In the midst of these thoughts flooding my mind and emotions there was a still small voice that spoke “That’s not Me.” The voice was strong but not loud, peaceful and full of love. I recognized it immediately.
It was then that I also recognized that because I was allowing other thoughts to rule, I was not taking time to truly allow the Lord to speak to my heart. I was rushing through things because I felt like I was running behind the moment I woke up each day.
It reminded me of the quote from Corrie Ten Boom “If the devil cannot make us bad, he will make us busy.” It is so true! We can be purposeful and focused on what we need to be focused on and yet in our frailty we can fall into many traps, even the “busy” trap.

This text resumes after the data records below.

1. GdGeKS₄ [P2₁]: ML-r2SCAN and r2SCAN+rVV10 ε_inf 4.60
2. Ag₂SSe₃Tl₂ [R3m]: ML-HSE estimated VBM–CBM gap 0.00 eV
3. Co5Ce4ZrO15 [C2/m], (11-4) surface: ML-r²SCAN surface energy 1.07 J m⁻²
4. amorphous Sr₀.₅₁Na₀.₄Al₀.₀₉O₀.₈₄: ML-r2SCAN+rVV10 (remark: a learned potential made the glass) formation energy relative to the pure elements -2.53 eV/atom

Estimates, from a fitted model

The ML-estimated band gap characteristic of LiMg0.2Zn0.8P is 2.33 eV.

The ML-estimated band gap characteristic of ScClO (No. 59) is 4.99 eV.

The ML-estimated band gap characteristic of TaPO is 0.39 eV.

The ML-estimated band gap characteristic of Zn2In2O5 is 2.87 eV.

The ML-estimated band gap characteristic of Rh2O2.85S0.15 is 1.31 eV.

The ML-estimated band gap characteristic of In3AgSe5 is 1.01 eV.

The ML-estimated band gap characteristic of Sb2S2.9Se0.1 (No. 14) is 2.39 eV.

The ML-estimated band gap characteristic of Cs2SnI5.6Br0.4 is 1.87 eV.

Within ML-r²SCAN, MgHf4N5 [Immm] is found to have an electrical resistivity at 300 K of 21.3 μΩ-cm. TaTe16OsRh3Au3 [P2/m] was studied in ML-r²SCAN, where its electrical resistivity at 300 K equals 108 μΩ-cm. the Nb-V-Ru compound NbV4Ru5 [P4/mmm] was studied in ML-r²SCAN, where its electrical resistivity at 300 K equals 47 μΩ-cm. Within ML-r²SCAN, MgPt5 [Cmmm] is found to have an electrical resistivity at 300 K of 15.7 μΩ-cm. Within ML-r²SCAN, Ca2NiCuH6 (calcium nickel copper hydride) [Fm-3m] is found to have an electrical resistivity at 300 K of 6.6 μΩ-cm. MoPtIn [Pmma] was studied in ML-r²SCAN, where its electrical resistivity at 300 K equals 25.2 μΩ-cm. Zr5SiAs3 [P6_3/mcm] was studied in ML-r²SCAN, where its electrical resistivity at 300 K equals 64 μΩ-cm. the Cu-Zn-Ir compound CuZnIr2 [P4/mmm] was studied in ML-PBEsol, where its electrical resistivity at 300 K equals 8.3 μΩ-cm. Tb2RhZn3 [P63/mmc] was studied in ML-r²SCAN, where its electrical resistivity at 300 K equals 51 μΩ-cm. Within ML-r²SCAN, Ni2Cu2In10LaBa [I4/mmm] is found to have an electrical resistivity at 300 K of 17.5 μΩ-cm. Within ML-r²SCAN, Y3SeS [Pnma] is found to have an electrical resistivity at 300 K of 108 μΩ-cm. Within ML-r²SCAN, V2LaBS [Cmcm] is found to have an electrical resistivity at 300 K of 67 μΩ-cm. Y4NbN5 [I4] was studied in ML-PBEsol+SOC, where its electrical resistivity at 300 K equals 30.3 μΩ-cm. Within ML-r²SCAN, the Ba-Ga-Rh compound BaGa7Rh8 [Pm-3m] is found to have an electrical resistivity at 300 K of 14.0 μΩ-cm. Within ML-PBEsol+SOC, the Gd-Er-Al compound GdEr4Al15 [R-3m] is found to have an electrical resistivity at 300 K of 22.0 μΩ-cm. Within ML-r²SCAN, Zn3CoAs6Pd10 [Cmme] is found to have an electrical resistivity at 300 K of 52 μΩ-cm. Pd2InMgHoTb [P-62m] was studied in ML-r²SCAN, where its electrical resistivity at 300 K equals 53 μΩ-cm. Within ML-r²SCAN, ZrSiP [P4/nmm] is found to have an electrical resistivity at 300 K of 18.7 μΩ-cm. In4LuTe3 (indium lutetium telluride) [P6_3/mmc] was studied in ML-r²SCAN, where its electrical resistivity at 300 K equals 82 μΩ-cm. Hf2MgScMn2Zn12 [Pm] was studied in ML-r²SCAN, where its electrical resistivity at 300 K equals 62 μΩ-cm. Within ML-r²SCAN, Pr3CuB (praseodymium copper boride) [Immm] is found to have an electrical resistivity at 300 K of 144 μΩ-cm. Within ML-r²SCAN, the Y-Sc-Zn-In compound Y5Sc15Zn16In4 [I4/mmm] is found to have an electrical resistivity at 300 K of 83 μΩ-cm. Within ML-r²SCAN, MgSc5SnO2 (magnesium scandium tin oxide) [Pmmn] is found to have an electrical resistivity at 300 K of 79 μΩ-cm. the Ca-Ni-Sn compound CaNiSn3 [Cmme] was studied in ML-PBEsol+SOC, where its electrical resistivity at 300 K equals 24.7 μΩ-cm. the Cu-Re compound CuRe3 [R32] was studied in ML-r²SCAN, where its electrical resistivity at 300 K equals 21.8 μΩ-cm. Al4N5 (aluminum nitride) [I4/m] was studied in ML-r²SCAN, where its electrical resistivity at 300 K equals 47 μΩ-cm. the Ho-Mg-In compound HoMgIn [P6_222] was studied in ML-r²SCAN, where its electrical resistivity at 300 K equals 38.4 μΩ-cm. Within ML-r²SCAN, the Ti-Pt-Sn compound Ti8PtSn2 [P1] is found to have an electrical resistivity at 300 K of 184 μΩ-cm. Am3SnO [Pm-3m] was studied in ML-PBEsol+SOC, where its electrical resistivity at 300 K equals 69 μΩ-cm. SmCuAs2 [P4/nmm] was studied in ML-r²SCAN, where its electrical resistivity at 300 K equals 21.2 μΩ-cm. Within ML-r²SCAN, Gd4SiS3 [R-3m] is found to have an electrical resistivity at 300 K of 36.4 μΩ-cm. Within ML-r²SCAN, the Mg-Sn-Pd compound Mg3Sn2Pd3 [R3] is found to have an electrical resistivity at 300 K of 18.2 μΩ-cm.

formula  symmetry  method  Debye-averaged speed of sound [km/s]
La$_8$MnIr$_4$  R$\bar{3}$m, no. 166  ML-r2SCAN  1.60
Sr3Nb12CuAg3Pd3  Pmmm  ML-r2SCAN  2.47
Be$_3$Mo$_2$  R$\bar{3}$m, no. 166  ML-r2SCAN  5.06
Ag$_3$Hg  Amm2, no. 38  ML-r2SCAN  1.57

compound, symmetry, system, theory, ionization potential (IP) [eV]
Cr8O21, P1, "(1-32) surface, from the bulk band edges", ML-DFT-HSE06, 8.6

Neural-network predictions for real and hypothetical materials (not calculations)

When AlO₅PZn in P2₁/c, #14 is calculated with ML-r²SCAN, the electron Frohlich coupling is 2.32. When CaVO2(PO4) in P21/c is calculated with ML-r²SCAN, the electron Frohlich coupling is 9.6. When BO₄Sb in P2/c, #13 is calculated with ML-r²SCAN, the electron Frohlich coupling is 1.43. We ran ML-r2SCAN+rVV10 and r2SCAN on CoFe₂SSe₂ in Pmmn, #59 and found that its electron Frohlich coupling is 0.47. When Ag3NbTe2S2 in C2 is calculated with ML-r2SCAN+rVV10 and r2SCAN, the electron Frohlich coupling is 0.343. When As₂MgSi in I4̄2d, #122 is calculated with ML-r²SCAN, the electron Frohlich coupling is 0.231. When Cs₂Mg₆O₁₉Ta₄Ti in C2/c, #15 is calculated with ML-r²SCAN, the electron Frohlich coupling is 6.9. We ran ML-r²SCAN on Al₆O₁₂Te in R3̄, #148 and found that its electron Frohlich coupling is 1.96. We ran ML-r²SCAN on Be3WN4 in I4/mcm and found that its electron Frohlich coupling is 0.87. When LiO₉P₃Pb in P1̄, #2 is calculated with ML-r²SCAN, the electron Frohlich coupling is 5.6. We ran ML-r2SCAN+rVV10 and r2SCAN on Ag₂SiTe₃ in Cmc2₁, #36 and found that its electron Frohlich coupling is 0.137. We ran ML-r²SCAN on MgCaMo2O8 in I-4m2 and found that its electron Frohlich coupling is 4.0. When Ag₂BaGeS₄ in I222, #23 is calculated with ML-r2SCAN+rVV10 and r2SCAN, the electron Frohlich coupling is 1.09. When K2BaCdAs2 in Pmc21 is calculated with ML-r2SCAN+rVV10 and r2SCAN, the electron Frohlich coupling is 0.50. When Cd3In2Se6 in R3 is calculated with ML-r2SCAN+rVV10 and r2SCAN, the electron Frohlich coupling is 0.48. When IrO₉SSr₃Y in P2/m, #10 is calculated with ML-r²SCAN, the electron Frohlich coupling is 3.04.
Surrogate-model predictions (not first-principles results).

non-crystalline Si0.52Y0.48Ox; ML-r²SCAN+rVV10 (remark: a learned potential made the glass); average number of nearest neighbors per cation 5.26
non-crystalline B0.52Ti0.42Zn0.06Ox; ML-r²SCAN+rVV10 (remark: a learned potential made the glass); average number of nearest neighbors per cation 4.20
amorphous Mg48In23Ge20Ga9 oxide; ML-r²SCAN+rVV10 (remark: a learned potential made the glass); average number of nearest neighbors per cation 4.92
non-crystalline Hf0.5Sr0.31Mg0.19Ox; ML-r²SCAN+rVV10 (remark: a learned potential made the glass); average number of nearest neighbors per cation 5.97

This can be taken in a few ways, but when I read “busy” I think of a busy mind. We all live busy lives and we all react to the busyness in our own way and in our own timing. We need to be doing and being each day as we care for our families, provide for them and take care of ourselves too.
Most of our battles are in our minds and this was a reminder to take captive those thoughts and allow the Lord to speak His truth, His confidence, and His love. In a moment I went from hopeless to being filled with hope and a future!
This is not the first time I have had to battle this and I am sure it will not be the last. While the enemy likes to strategize in this way, our own thoughts get in the mix I am quite sure. I aim to be more mindful of those whispers of doubt and focus more on the “still small voice.”
In Him we are more than enough and the list goes on!